Over the past decade, several bills have been proposed that would have increased copyright protection for fashion designs. The latest, the Innovative Design Protection Act of 2012, was introduced Dec. 12, 2012, but it was never passed. It would have amended Chapter 13 of Title 17 of the Copyright Act, and the most significant change would have been to allow protection of fashion designs for up to three years. This would allow a designer to sue for infringement anyone who copies, or makes a substantially similar copy of, the protected fashion design.
Copyright law is meant to promote the development of creative industries. Proponents of the legislative amendment to copyright law believe that the fashion industry is entitled to the same protections afforded to the music, film and book publishing industries.
Two types of patents are available under the U.S. Patent Act: utility patents and design patents. Designers can obtain protection for their fashion designs by applying for a design patent.
Design patents protect the look of a design, or ornamentation, as long as it is novel, nonfunctional and nonobvious to a designer of ordinary skill in the art.

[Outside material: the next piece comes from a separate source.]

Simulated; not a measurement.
{"formula": "BaSrMnS3", "space_group": "Cmcm", "property": "refractive index and optical absorption", "method": {"name": "r²SCAN+rVV10 by independent particles, moved to HSE06's gap, without excitons, local fields, phonons or spin–orbit coupling", "program": "dft", "known_error": "We have no test on magnets, and in our tests on 54 other crystals with direct gaps over 1.2 eV, it missed the refractive index measured below the gap by 3% on average."}, "notes": ["In a magnet one shift for all transitions is crude, and those within an ion's own shell, which colour many such crystals, are missing.", "The onsets share the error of HSE06's gap. In our tests on eight chalcogenides of divalent manganese, HSE06 missed the measured gap by 0.3 eV on average, and was about 1 eV too narrow in the one oxide.", "The remaining notes are on the crystal's structure and ground state.", "Without a U, the gap in r²SCAN+rVV10 of a compound with moments on an open d shell can be several times too narrow.", "r²SCAN+rVV10 can choose the wrong magnetic order, or give one to a crystal that really has none."], "caution": "Some of these results are doubtful; see the notes after them.", "values": {"refractive_index_at_long_wavelengths": 2.17, "electronic_permittivity": 4.71, "refractive_index_at_589_nm": 2.27, "refractive_index_at_589_nm_by_polarisation": {"along a": 2.31, "along b": 2.24, "along c": 2.27}, "birefringence_at_long_wavelengths": 0.056, "birefringence_at_589_nm": 0.076, "abbe_number": 14, "onset_of_direct_absorption_at_1_per_μm_eV": 3.37, "onset_above_band_gap_eV": 0.59, "onset_of_direct_absorption_at_10_per_μm_eV": 3.56, "direct_absorption_at_589_nm_per_μm": 0, "efficiency_of_an_ideal_solar_cell_0.5_μm_thick_by_direct_absorption_percent": 1.8}, "structure": {"cell": {"a": 4.187, "b": 13.604, "c": 11.254}, "sites": [["Ba", "4c", 0, 0.2522, 0.25], ["Sr", "4a", 0, 0, 0], ["Mn", "4c", 0, 0.5313, 0.25], ["S", "4c", 0, 0.9337, 0.25], ["S", "8f", 0, 0.3624, 0.584]], "relaxed_in": "r²SCAN+rVV10", "starting_structure": "a calculated one from the Open Quantum Materials Database"}, "ground_state": {"method": "r²SCAN+rVV10", "program": "dft", "energy_above_hull_meV_per_atom": 59, "magnetic_order": "antiferromagnetic"}, "notes_on_the_results": {"notes": ["Every transition is moved up by 0.88 eV, which makes the least direct gap 2.77 eV, as in HSE06. That is also its band gap.", "The transition across r²SCAN+rVV10's least direct gap is forbidden or nearly so: its Kane energy 2|p|²/m is under 0.01 eV. The first transition at that point whose mean Kane energy is 1 eV or more lies 1.31 eV higher.", "Direct absorption that is under 1 per μm, but can still matter in a thick piece, begins at the least direct gap of 2.77 eV.", "Some polarisation reaches 1 per μm at 3.27 eV, and at 3.43 eV all of them do, a spread of 0.16 eV. By axis, it is first reached at 3.43 eV along a, 3.38 eV along b and 3.27 eV along c.", "Up to 10 eV, the mean ε₂, smoothed by 0.1 eV, has peaks of 2.7 at 3.8 eV, 5.8 at 5.6 eV and 6.3 at 7.5 eV.", "Sunlight (AM1.5G) offers 3.3 mA/cm² above the band gap of 2.77 eV, of which a film 500 nm thick on a mirror, with no reflection at its front, absorbs 0.8. With only the radiative loss of a perfect absorber with that gap, a film's efficiency would be 1.8%.", "The order of its spins splits polarisations that the given structure makes alike, so the spread of the onsets is unsure, and the birefringence may owe something to that order."]}, "run_times": {"this_property": ["HSE06 single point with band energies (24 atoms, 12 k-points, bands at 7 k-points, spin-polarised): 35 s on 32 vCPUs (AMD EPYC).", "r²SCAN+rVV10 single point with independent-particle optics (24 atoms, 72 k-points, 36-point k-mesh for the optics, 281 bands, k·p interpolation between the k-points, spin-polarised): 2.2 min on 16 vCPUs (AMD EPYC).", "r²SCAN+rVV10 single point with independent-particle optics (24 atoms, 72 k-points, 1 k-point for the optics, 103 empty bands, spin-polarised): 1.8 min on 16 vCPUs (AMD EPYC).", "Together these used 83 vCPU-minutes."]}}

When applying for a design patent, the designer must claim certain features of the design that are to be protected; therefore, the patent is directed at the basic design concept, not the exact product the designer sells.
Generally, design patents are granted for handbags, shoes, jewelry designs and more. Apparel designs are generally deemed unpatentable because they are considered functional. More so, apparel designs are considered to be obvious and not novel. Although certain elements of a design are not novel or obvious, their combination in that design may be. Therefore, a designer can patent key elements and important parts of the apparel design.
Design patents can be useful because they grant designers the right to exclude others from making similar or substantially similar products. Also, more significantly, a designer is not limited to obtaining a single design patent per product. Each element of a design can be covered under a separate patent, which expands the design's protection.
Although no clear law protects fashion designs in their entirety, given the variety of protection options available, a designer can use trademark, copyright and patent law to obtain protection for different aspects of their designs. While the fashion industry will likely continue trying to obtain greater protection, it may be comforting for designers to know options exist with respect to protecting the innovation and creativity in their work.